§ Exercise aim
Answer these questions from the Lincoln extract below:
1. According to the letter, where was Senator Brown's son wounded and taken prisoner?
2. Which two new states did Lincoln not rush to admit, even though both would surely have voted for his reelection?
3. On what date did Lincoln proclaim Nevada a state?

____ Selected extract

Cite an instance where Lincoln made a decision to placate or assist a special interest group.

He didn't, although he often went out of his way to help individuals.

Consider:

Hon Secretary of War

Executive Mansion

Washington July 28, 1963

My Dear Sir,

A young son of the Senator Brown of Mississippi, not yet twenty, as I understand, was wounded, and made a prisoner at Gettysburg. His mother is sister of Mrs. P. R. Fendall, of this city. Mr. Fendall, on behalf of himself and family, asks that he and they may have charge of the boy, to cure him up, being responsible for his person and good behavior. Would it not be a grateful and graceful thing to let them have him?

Yours Truly,

A. Lincoln

Also consider:

"But there were limits to what Lincoln would do to secure a second term.

He did not even consider canceling or postponing the election. Even had that been constitutionally possible, "the election was a necessity." "We can not have free government without elections," he explained; "and if the rebellion could force us to forego, or postpone a national election, it might fairly claim to have already conquered and ruined us." He did not postpone the September draft call, even though Republican politicians from all across the North entreated him to do so. Because Indiana failed to permit its soldiers to vote in the field, he was entirely willing to furlough Sherman's regiments so that they could go home and vote in the October state elections -but he made a point of telling Sherman, "They need not remain for the Presidential election, but may return to you at once."

Though it was clear that the election was going to be a very close one, Lincoln did not try to increase the Republican electoral vote by rushing the admission of new states like Colorado and Nebraska, both of which would surely have voted for his reelection. On October 31, in accordance with an act of Congress, he did proclaim Nevada a state, but he showed little interest in the legislation admitting the new state. Despite the suspicion of both Democrats and Radicals, he made no effort to force the readmission of Louisiana, Tennessee, and other Southern states, partially reconstructed but still under military control, so that they could cast their electoral votes for him. He reminded a delegation from Tennessee that it was the Congress, not the Chief Executive, that had the power to decide whether a state's electoral votes were to be counted and announced firmly, “Except it be to give protection against violence, I decline to interfere in any way with the presidential election.”

________
____ Entries provided

Calculated properties

Within r2SCAN meta-GGA, Pt4As8H in P1 (no spin) is found to have a volume of 17.4 Å³/atom.
Within r2SCAN+U, KFeSi3O8 in P-1 is found to have a volume of 14.6 Å³/atom.
Within DFT (PBEsol), CuNb4S8 in F-43m is found to have a volume of 18.3 Å³/atom.
Within r2SCAN meta-GGA, La2LuZr4S10 in Cm is found to have a volume of 21.5 Å³/atom.
Within r2SCAN+rVV10, Ti5Ru8Sn3 in Pm-3m is found to have a volume of 15.0 Å³/atom.
BaSrSF2 in I4mm was studied in r2SCAN meta-GGA, where its volume equals 21.3 Å³/atom.
Within r2SCAN meta-GGA, Mg2SnGe5Se12 in P312 is found to have a volume of 25.6 Å³/atom.
CsSc3Te4 in P-3m1 was studied in r2SCAN meta-GGA, where its volume equals 31.1 Å³/atom.
Within r2SCAN meta-GGA, TlY2Sc6Se3S9 in P-3m1 is found to have a volume of 26.2 Å³/atom.
Zr5CN4 in Cmcm was studied in r2SCAN meta-GGA, where its volume equals 12.3 Å³/atom.
rock-salt ErSb in Fm-3m was studied in r2SCAN+rVV10, where its volume equals 28.5 Å³/atom. When it is measured, the volume is 28.46 Å³/atom (diffraction).
Ba2Pa2Hf2SbN6 in I4/mmm was studied in r2SCAN+rVV10, where its volume equals 18.2 Å³/atom.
Crystal  System  Functional  Remark  Result
otherwise clean 2×1 Si0.75Ge0.25(001)  reaction Cl* + H* → HCl(g) (recombinative desorption) at the two atoms of one dimer (Si-Cl and Si-H), 2.41 nm² simulation cell  rev-vdW-DF2//r2SCAN+rVV10  not checked against measurements; one random arrangement of the alloy; the surface rearranged as it relaxed  reaction energy ΔEr to the isolated products 2.60 eV; energy change of reaction up to the adsorbed products 2.22 eV; desorption energy of the gaseous product 0.39 eV
Sc-substituted wurtzite AlN (50% cation-site substitution)  (0001) film, in-plane biaxial strain +2%, a single quasi-random Al24Sc24N48 configuration, best (lowest) unconstrained path found for reversing P in 48 f.u.  r2SCAN+rVV10  not checked against measurements  polarization reversal barrier 10.3 meV per formula unit
silicon  substitutional tantalum, spin-polarized, total moment 0 μB at charge state +1 and 1 μB at charge state 0  r2SCAN  such values missed their lab check  Franck–Condon shift dFC in charge state +1, from the geometry of charge state 0 0.10 eV; Franck–Condon shift dFC in charge state 0, from the geometry of charge state +1 0.47 eV
gaseous NClBr2⁺  doublet, cation of: dibromochloroamine  ωB97X-D3(BJ)  -  harmonic vibrational frequency of mode 1 of 6 (ascending order) 185 cm^-1; harmonic vibrational frequency of mode 2 of 6 (ascending order) 186 cm^-1; harmonic vibrational frequency of mode 3 of 6 (ascending order) 226 cm^-1; harmonic vibrational frequency of mode 4 of 6 (ascending order) 385 cm^-1; harmonic vibrational frequency of mode 5 of 6 (ascending order) 820 cm^-1; harmonic vibrational frequency of mode 6 of 6 (ascending order) 893 cm^-1
gas-phase reaction Rh(dmap)3 + NH3 → Rh(NH2)(dmap)2 + Hdmap  dmap: 1-dimethylamino-2-propoxo  transition-state theory on r2SCAN-D4//PBE0-D3(BJ)  not checked against measurements; the saddle lies below the separated products; the reactants first form a complex; the barrier from the reactants' complex may be much higher  log10 of the rate per molecule in s⁻¹ at a co-reactant partial pressure of 100 Pa and 200 °C 3.6; log10 of the rate per molecule in s⁻¹ at a co-reactant partial pressure of 100 Pa and 300 °C 3.4; log10 of the rate per molecule in s⁻¹ at a co-reactant partial pressure of 100 Pa and 400 °C 3.3
bare Ru(0001)  reaction [C6H17N2Si]* + Ta(NMe2)5 → NMe2* + [C6H17N2Si]Ta(NMe2)4* (Ta(NMe2)5 = pentakis(dimethylamido)tantalum) at a full inhibitor layer of bis(dimethylamino)dimethylsilane (bound by SiMe2(NMe2)2 → SiC6H17N2* + ½ H2; 1.9 per nm²), less one molecule per cell,, 1.57 nm² cell, gas at 10 Pa  transition-state theory on r2SCAN+rVV10  not checked against measurements; a structure isn't fully relaxed; from a constrained structure, not a true saddle; with estimated vibrations  log10(ν / s⁻¹) of the reaction out of the adsorbed state at 250 °C 9.0; base-10 logarithm of the unimolecular rate constant from the adsorbed state in s⁻¹ at 250 °C -20.6
Ruddlesden-Popper Sr3Sn2O7  stress-free, space group Cmc21  r2SCAN+rVV10  not checked against measurements  fractional contribution of oxygen to the valence band edge 0.95; fraction of O character at the bottom of the conduction band 0.46; fraction of Sn character at the bottom of the conduction band 0.44; fraction of Sr character at the bottom of the conduction band 0.10
substrate-free HfO2 film with a thickness of 8 cation layers, cut parallel to the (111) plane of the polar Pca21 crystal  c-axis polarization, per 45 Å² cell: 1 extra OH⁻ on the positive side, 1 extra H⁺ on the negative side  r2SCAN+rVV10  not checked against measurements  cation layer 7–8 spacing change vs. bulk (layer 1 at the positive polar face) -0.4 %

First-principles data

formula & symmetry & case & observed & theory & cell volume per atom [Å³ per atom] \\
\hline
CuTlS2 (copper thallium sulfide) & P-4m2 & - & CuTlS2 (I-42d): volume 21.87 Å³/atom (diffraction) & vdW-DF2 & 26.0 \\
SrAuAs (strontium gold arsenide) & P-6m2 & +1.2% biaxial strain in the (0001) plane & - & TM & 24.8 \\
Simulation summary

[r²SCAN with HSE06 band edges] Au₃Cu on an InAs (110) substrate (remark: this method failed its lab check): electron barrier = -0.29 eV, hole barrier = 0.53 eV
[r²SCAN with HSE06 band edges] Pd₃Sn on a Ge (110) substrate (remark: this method failed its lab check): electron barrier = 0.51 eV, hole barrier = 0.14 eV
[r²SCAN+rVV10 with HSE06 band edges] Zr₃O (0001)/ScAlN₂ (100) [wurtzite (11-20)] stack (remark: this method failed a lab check: a barrier's change between two metals on one substrate): electron barrier = 1.63 eV, hole barrier = 2.57 eV
[r²SCAN+rVV10 with HSE06 band edges] LaPd₃ (100)/SrZn₂P₂ (0001) stack (remark: this method failed a lab check: a barrier's change between two metals on one substrate): electron barrier = 0.95 eV, hole barrier = 0.49 eV
[r²SCAN with HSE06 band edges] In on SiGe(001): electron barrier = 0.79 eV, hole barrier = 0.25 eV
[r²SCAN+rVV10 with HSE06 band edges] Dy (101̄0)/Ag₂SO₄ (111) stack (remark: this method failed a lab check: a barrier's change between two metals on one substrate; 4f levels left out): electron barrier = 0.67 eV, hole barrier = 2.49 eV
[r²SCAN with HSE06 band edges] Al on Ge(111): electron barrier = 0.55 eV, hole barrier = 0.10 eV; vs measured: Al on Ge: Schottky barrier for electrons 0.48 eV (300 K, n-type, highest reported value), Schottky barrier for holes 0.18 eV
[r²SCAN+rVV10 with HSE06 band edges] P42/mnm RuO2(100) on R-3m KTbS2(10-14) (remark: this method failed a lab check: a barrier's change between two metals on one substrate; 4f levels left out): electron barrier = 2.24 eV, hole barrier = 0.90 eV
[r²SCAN+rVV10 with HSE06 band edges] 1L MoSe₂ supported on Pt (110) (remark: this method failed a lab check: a barrier's change between two contacts, against spectra): electron barrier = 0.933 eV, hole barrier = 0.872 eV
[r²SCAN+rVV10 with HSE06 band edges] interface between Mo (110) and ZrO₂ (1̄11) (baddeleyite structure): electron barrier = 1.35 eV
[r²SCAN with HSE06 band edges] PtSb on an AlGaN₂ (0001̄) substrate (remark: this method failed its lab check): electron barrier = 2.95 eV, hole barrier = 1.24 eV
[r²SCAN with HSE06 band edges] ScAl3 on 3C-SiC(001) (remark: this method failed its lab check): electron barrier = 0.35 eV, hole barrier = 1.87 eV
[r²SCAN+rVV10 with HSE06 band edges] Bi₂Ir₂O₇ (100)/In₂O₃ (100) stack (remark: this method failed a lab check: a barrier's change between two metals on one substrate): electron barrier = -0.05 eV, hole barrier = 2.65 eV
[r²SCAN with HSE06 band edges] Bi on a GaN (0001̄) substrate (remark: this method failed its lab check): electron barrier = 1.82 eV, hole barrier = 1.33 eV
[r²SCAN with HSE06 band edges] PdCu₃ on a Ge (001) substrate (remark: this method failed its lab check): electron barrier = 0.59 eV, hole barrier = 0.07 eV
[r²SCAN+rVV10 with HSE06 band edges] FeRh (110)/CdSnAs₂ (110) stack (remark: this method failed a lab check: a barrier's change between two metals on one substrate): electron barrier = -0.42 eV, hole barrier = 0.62 eV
HfSnSe4, sheet by hybrid DFT (HSE06) (remark: doubtful: the step to a band edge, which was taken from another method's bands, may not hold here) => ionization potential 6.21 eV
Bi$_{2}$Sb$_{2}$Te$_{3}$Se$_{3}$, 2D sheet, -1.6% equibiaxial in-plane strain by r2SCAN+D3(BJ) => ionization potential 5.34 eV
Sn$_{3}$PbO$_{4}$, 2D sheet, uniaxially strained in-plane by +1.6%, normal to a shortest lattice vector by DFT (PBE) (remark: doubtful) => ionization potential 5.34 eV
gallium(II) telluride (GaTe), 2D sheet, uniaxially strained in-plane by +1%, normal to a shortest lattice vector by DFT (PBEsol) => ionization potential 5.04 eV
molybdenum diselenide (MoSe$_{2}$), 2D sheet by DFT (PBE) => ionization potential 5.33 eV
WMoSe$_{4}$, 2D sheet by DFT (PBE) => ionization potential 5.21 eV
Al6Te3SeS2, sheet by DFT (PBEsol) (remark: doubtful) => ionization potential 5.42 eV
BiSbS$_{3}$, 2D sheet, constrained to the BiSbSe$_{3}$ lattice by DFT (PBEsol) (remark: doubtful) => ionization potential 6.18 eV
PtPdSe$_{2}$S$_{2}$, 2D sheet, +1.6% equibiaxial in-plane strain by DFT (PBE) => ionization potential 5.43 eV
HfTiS$_{2}$Se$_{2}$, 2D sheet, +0.5% uniaxial strain along the shortest lattice vector by PW91 => ionization potential 5.65 eV
calcium hydride bromide (CaHBr), 2D sheet by DFT (PBEsol) => ionization potential 6.75 eV
Mo$_{2}$S$_{3}$Se, 2D sheet, +1% equibiaxial in-plane strain by MS2 (remark: doubtful) => ionization potential 5.74 eV
Ga4TeSeS2, sheet by DFT (LDA) (remark: doubtful) => ionization potential 5.45 eV
ScSbSeTe2, sheet, +2.4% biaxial strain in its plane by DFT (PBEsol) (remark: doubtful) => ionization potential 5.83 eV
InGaS2, sheet, -3% biaxial strain in its plane by DFT (PBEsol) (remark: doubtful) => ionization potential 6.46 eV
ZrSnS4, sheet by DFT (PBEsol) => ionization potential 6.51 eV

| crystal | system | theory | remark | E_form (EF = electrode Fermi level, μ referenced to molecular O2 and N2) [eV] |
|---|---|---|---|---|
| O_N in the TiN(111)/a-HfO2/TiN(111) stack with 5.2 excess O per nm² | 3.6 Å deep in the electrode from interface 1, site with 6 Ti nearest neighbours, areal density 8.6×10¹³ cm⁻² | r2SCAN | one site in one model; not checked against measurements | -1.83 |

First-principles data

PBE predicts that tetragonal BeSO4 (at p = 4 GPa) has a computed direct band gap of 7.504 eV. HSE06 gives Ce3HfO8 (P4/mmm) a computed direct band gap of 3.565 eV. optB88-vdW gives GaAlSeS (P3m1) (biaxially strained by -1.2% in the (0001) plane) a computed direct band gap of 1.999 eV. BLYP gives CaBi2O4 (R3m) a computed direct band gap of 2.229 eV. HSE03 predicts that YGaAl2N4 (Pmmm) (on the lattice of YScAl2N4) has a computed direct band gap of 2.460 eV. HSE06 gives SiGe (P3m1) a computed direct band gap of 1.250 eV. r2SCAN predicts that GeSb2S4 (R3m) ((0001) in-plane biaxial strain of +1.5%, no out-of-plane cell relaxation) has a computed direct band gap of 0.221 eV. GW (G0W0 from PBE) predicts that LaTaO4 (P-4m2) (in the unit cell of YTaO4) has a computed direct band gap of 2.921 eV. LAK gives CsKBrI (P4mm) a computed direct band gap of 4.432 eV. GW (G0W0 from PBE) predicts that CdZnTe2 (R3m) has a computed direct band gap of 1.607 eV. PBEsol gives w-BN a computed direct band gap of 8.144 eV. When BN (hexagonal (h-BN), P63/mmc) is measured, the smallest direct gap is 6.45 eV (film, doped, 300 K, photocurrent excitation spectroscopy). PBE gives HfSi3O8 (C2/m) a computed direct band gap of 3.514 eV.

compound & space group & system & functional & result & observed \\
\hline
TaIrSi & Pnma, no. 62 & - & v2-sregTM & density of states within about 0.4 eV of the Fermi level 0.301 states/eV per atom & - \\
PbHfO₃ (101̄1) & R3̄, no. 148 & 13.9 Å film & r²SCAN+SOC & theoretical smallest direct gap 2.786 eV & bulk PbHfO3 (perovskite, Pbam): band gap = 3.4 eV (optical measurement) \\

________

§ Answer for this exercise
1. At Gettysburg.
2. Colorado and Nebraska.
3. October 31.